For organizations that are looking to test the market a little bit and see what the M&A environment looks like, what can you say about the accounting implications?

Nick Ward: If you're looking to sell, get somebody from a due diligence firm to help on that sell-side valuation and maximize what your opportunities are.

Operationally, look at your fixed asset schedules, your contracts. Look at inventory, look at leases—not only from a process and procedure standpoint of how your organization operates and accounts for those transactions throughout a regular basis, but thinking about how you can get that schedule ready for your due diligence, get your fixed assets disposals cleaned up ahead of time. Because part of that transaction is going to be going through all of those components and reassessing for value. So you don't want to have to spend a whole lot of unnecessary time.

Additionally, you want to think through, particularly in the health care space, what are your accounting policies and procedures around your revenue cycle? That's an area that's unique to each health care company. But as an industry overall, it's very unique how you're looking at your allowances and your contractual adjustments.

So, ensure that you've got those policies and procedures documented with clear understanding so that as you go into the sell side of the transaction, you really are able to have one foot ahead to make that transition as smooth as possible.
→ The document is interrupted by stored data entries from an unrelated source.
Calculated properties

Formula  Space group  System  experiment  Theory  Remark  Result
YV2Ru3  P4/mmm  on the lattice of YNb2Ru3  -  r²SCAN  -  mean distance to the nearest neighbour 2.703 Å; mean distance from the V site to its 8 nearest neighbours 2.658 Å
cubic Ne  Im-3m  -  -  PET-OMat-S+D3(BJ) (machine-learned potential)  -  volume 21.5 Å³ per atom
palmierite-type Ba3Nb2O8  R-3m  -  -  PBEsol  -  formation energy -2.96 eV per atom
rhombohedral In4AlN4Sb  R3m  (0001) in-plane biaxial strain of -1%  -  r²SCAN  -  volume 17.4 Å³ per atom
O2BrF  Cc  at 1 GPa  -  rev-vdW-DF2  -  volume 15.2 Å³ per atom
tetragonal intermetallic Y4Hf3  I4/mmm  (001) biaxial strain, ε∥ = +3%, ε⊥ = 0  -  r²SCAN  -  energy relative to the unstrained cell 19.27 meV/atom; mean in-plane stress, positive in tension 3.341 GPa
trigonal HfZrGeSe6  P3m1  -  -  PBEsol  -  density of states within about 0.2 eV of the Fermi level 0.370 states/eV per atom
trigonal Sb4TeSe3Br4  P3m1  -  -  LDA  -  hole mass (harmonic mean over directions) 0.491 m_e
Pb8S5SeTe2  P2/m  -  -  r²SCAN  -  volume 29.0 Å³ per atom
orthorhombic intermetallic Ba2AgAuIn  Imm2  -  -  PBEsol  -  density of states within about 0.2 eV of the Fermi level 0.662 states/eV per atom
tetragonal Mn6GaGe (manganese gallium germanide)  P4/mmm  (100) in-plane biaxial strain of +1%  -  r²SCAN  -  lattice constant c 7.485 Å; density 7.277 g/cm³; mean distance to the nearest neighbour 2.649 Å; shortest distance from Ge to its first shell of neighbours 2.646 Å; longest distance from Ge to its first shell of neighbours 2.682 Å; strain normal to the (100) plane -0.945 %
trigonal intermetallic CoCu3Al6  P3m1  -  -  HSE06  -  volume 14.3 Å³ per atom
LaLuO3  P3m1  -  -  vdW-DF-C09  -  hole mass (harmonic mean over directions) 1.078 m_e
L12 PtCu3  -  (110) in-plane biaxial strain of -1%  -  LDA  -  density of states within about 0.2 eV of the Fermi level 0.458 states/eV per atom
orthorhombic YTaO4 (yttrium tantalum oxide)  Cmc2_1  uniaxial [001] strain of +3%, laterally clamped  -  PBEsol  -  energy relative to the unstrained cell 7.720 meV/atom; uniaxial stress, positive in tension 6.569 GPa
trigonal HfZrTiSe6 (hafnium zirconium titanium selenide)  P312  -  -  HSE06  -  theoretical band gap 0.73 eV
tetragonal NdCuSi (neodymium copper silicide)  P4/nmm  -  -  BEEF-vdW  doubtful: the cell isn't fully relaxed  net magnetic moment 1.20 μB per atom
monoclinic intermetallic Ni6AgCu  C2/m  -  -  PBEsol  -  lowest optical phonon at the zone centre (negative if imaginary) 118.8 cm⁻¹
Sc2Zn  I4/mmm  -  -  MACE-MPA-0 (machine-learned potential)  -  lowest optical phonon at the zone centre (negative if imaginary) 141.1 cm⁻¹
BaCa3Ni6Cu2  R3m  -  -  MACE-MPA-0 (machine-learned potential)  -  bulk modulus 73 GPa
AgGaO2  Pna21  +3.6% shear strain between [001] and [010]  unstrained AgGaO2 (β, cristobalite structure, Pna21): band gap = 2.18 eV  vdW-DF  -  theoretical smallest direct gap 0.540 eV
hexagonal V3MnGa2C2 (vanadium manganese gallium carbide)  P-6m2  -  -  r²SCAN  -  density of states within about 0.4 eV of the Fermi level 0.453 states/eV per atom; spin polarisation near the Fermi level -19.12 %; largest spin moment on one atom 2.877 μB; energy relative to the P3m1 order -0.306 meV/atom
ZnMoO4  I41/a  -  -  vdW-DF3-opt1  -  mean electron effective mass 0.97 electron masses
2H-TaS2  -  -  formation enthalpy = -1.223 eV/atom (powder, Kubaschewski's thermochemical tables)  r²SCAN  doubtful: it includes the strain energy of another functional's geometry  formation energy -1.19 eV per atom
Computed values

LAK ΔSCF on r2SCAN geometries run on non-crystalline InGaZnO₄ formed by cooling at 3 kelvin per picosecond, Ga atom (with a share of the trapped electrons; neighbours O at 1.84, 1.86 and 1.92 Å; nearest metal In at 2.63 Å; 1.71 Å from the defect) at an O vacancy holding one H (charge -1; as H on metal; the missing O was bonded to 2 In, 1 Ga and 1 Zn; nearest metals Zn at 1.7 Å, Ga at 1.7 Å, In at 2.0 Å, In at 2.3 Å and Zn at 3.2 Å) (remark: not checked against measurements; a learned potential made the glass; it may ionize in a larger cell; metals trap two of the electrons, and in HSE06 such forms are almost never as stable as charge +1; without the cell's charged background, about 0.2 eV higher per unit of positive charge) finished: Ga 2p BE shift vs. mean Ga BE of the defect-free film = -0.56 eV
PBEsol ΔSCF on r2SCAN geometries run on beta-Ga2O3 [C2/m], Mg on Ga's site next to interstitial Ga, charge +2, on the Ga site with 4 O at 1.84 to 1.87 Å and the Ga site with 6 O at 1.94 to 2.07 Å, atom: Ga with 4 O at 1.76 to 1.89 Å and 1 Mg at 2.55 Å, part of the defect (remark: such values missed their lab check, which had only other elements) finished: Ga 2p core-level binding energy shift relative to the average over Ga sites in the perfect crystal = 1.28 eV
{"formula": "rhombohedral UMo4Ir15", "sg": "No. 166", "case": "compare: mixture", "xc": "GGA-PBEsol", "volume in PBEsol [Å³ per atom]": 14.58, "formation energy in PBEsol [eV per atom]": -0.362}
{"formula": "monoclinic CsMo3O9", "sg": "No. 12", "xc": "r2SCAN+U", "volume [Å³ per atom]": 15.6, "measured": "volume 15.06 Å³/atom (diffraction)"}
{"formula": "orthorhombic lithium manganate(V)", "sg": "No. 31", "xc": "r2SCAN meta-GGA", "calculated band gap [eV]": 2.18}
{"formula": "CsMnNbSe4", "sg": "I-4", "xc": "r2SCAN meta-GGA", "net moment [μB per atom]": 0.00}
{"formula": "orthorhombic CaBe2N2", "sg": "No. 62", "xc": "GGA-PBE", "net moment [μB per atom]": 0.00}
{"formula": "triclinic Ni4CrCl10", "sg": "No. 2", "xc": "r2SCAN+U+rVV10", "density [g/cm³]": 3.48, "energy above competing phases [meV/atom]": 19}
{"formula": "orthorhombic MgTi2B2O", "sg": "No. 65", "xc": "GGA-PBE", "shear modulus [GPa]": 132, "Young's modulus [GPa]": 315}
{"formula": "tetragonal PtPb2", "sg": "No. 140", "xc": "r2SCAN meta-GGA", "shear modulus [GPa]": 15, "Young's modulus [GPa]": 43}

Simulation summary

Within r²SCAN, BaCd2CoO5 in I4/mcm is found to have a volume of 13.6 Å³ per atom.

Within r2SCAN+rVV10, AgY2CuTe4 in P3m1 is found to have a volume of 29.5 Å³ per atom.

CsBaAsS4 in P21/m was studied in PBE, where its volume equals 33.5 Å³ per atom. In experiments on CsBaAsS4 (Pnma), the volume is 29.52 Å³/atom (220 K, diffraction).

NbMoFeB2 in Cmmm was studied in r²SCAN, where its volume equals 10.9 Å³ per atom.

Ba4Fe3TiO12 in Cm was studied in r²SCAN, where its volume equals 13.2 Å³ per atom.

Within r2SCAN+rVV10, TlCu2VS4 in Ama2 is found to have a volume of 21.3 Å³ per atom.

Within r²SCAN, Cs2RbIrO6 in Fm-3m is found to have a volume of 19.3 Å³ per atom.

Na2Ga2SnS6 in Fdd2 was studied in r2SCAN+rVV10, where its volume equals 23.8 Å³ per atom.

Cs2Ba2BiI3 in R-3m was studied in r2SCAN+rVV10, where its volume equals 50.6 Å³ per atom.

Within r²SCAN, Na2SnSe3 in C2/m is found to have a volume of 24.5 Å³ per atom.

PbF4 (lead tetrafluoride) in I41/a was studied in r²SCAN, where its volume equals 13.1 Å³ per atom. Experiment gives PbF4 (I4/mmm) a volume of 14.48 Å³/atom (diffraction).

Li3TaO4 in Pmn21 was studied in r²SCAN, where its volume equals 11.2 Å³ per atom. Experiment gives Li3TaO4 (C2/c) a volume of 9.43 Å³/atom (293 K, diffraction).

Within r2SCAN+U, Cu6CrO8 in Fm-3m is found to have a volume of 12.2 Å³ per atom.

Within r²SCAN, BaZn2(PO4)2 in R-3 is found to have a volume of 12.2 Å³ per atom. When BaZn2(PO4)2 (P21/c) is measured, the volume is 14.78 Å³/atom (diffraction).

Within PBE, AgF3 (silver trifluoride) in R-3c is found to have a volume of 16.9 Å³ per atom.

Within r2SCAN+D4, NH4PBr4 in C2/m is found to have a volume of 21.1 Å³ per atom.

DS: Let’s pivot a little bit to the post-acquisition. Once organizations have gone into the market, the transaction is complete, and the real work starts to begin, what should organizations be thinking about from a post-transaction perspective?

NW: Post-transaction, that's where really your accountants are going to get all into the weeds of everything. You think of the amount of documents that are going to be in your closing binders on those transactions—between legal contracts, equity agreements, incentive units that might be issued—all of that needs to then be evaluated not just from a transaction, but also from the accounting perspective. What does that mean from a structure, a reporting unit? Are there certain requirements of your debt, the timing of your audit and all those things that you're going to need?

DS: Yeah. Picking up the phone at the last minute is probably not the best approach when communicating with your trusted advisors in this area. And so, communicate early and communicate often, and that's due to time is money. And the cost to do business is substantially more expensive now than it was four years ago, eight years ago.

We're in a higher-for-longer operating environment, so using your advisors to help in these areas enable organizations to focus on their key strategic priorities and really focus on optimizing, enhancing their enterprise value.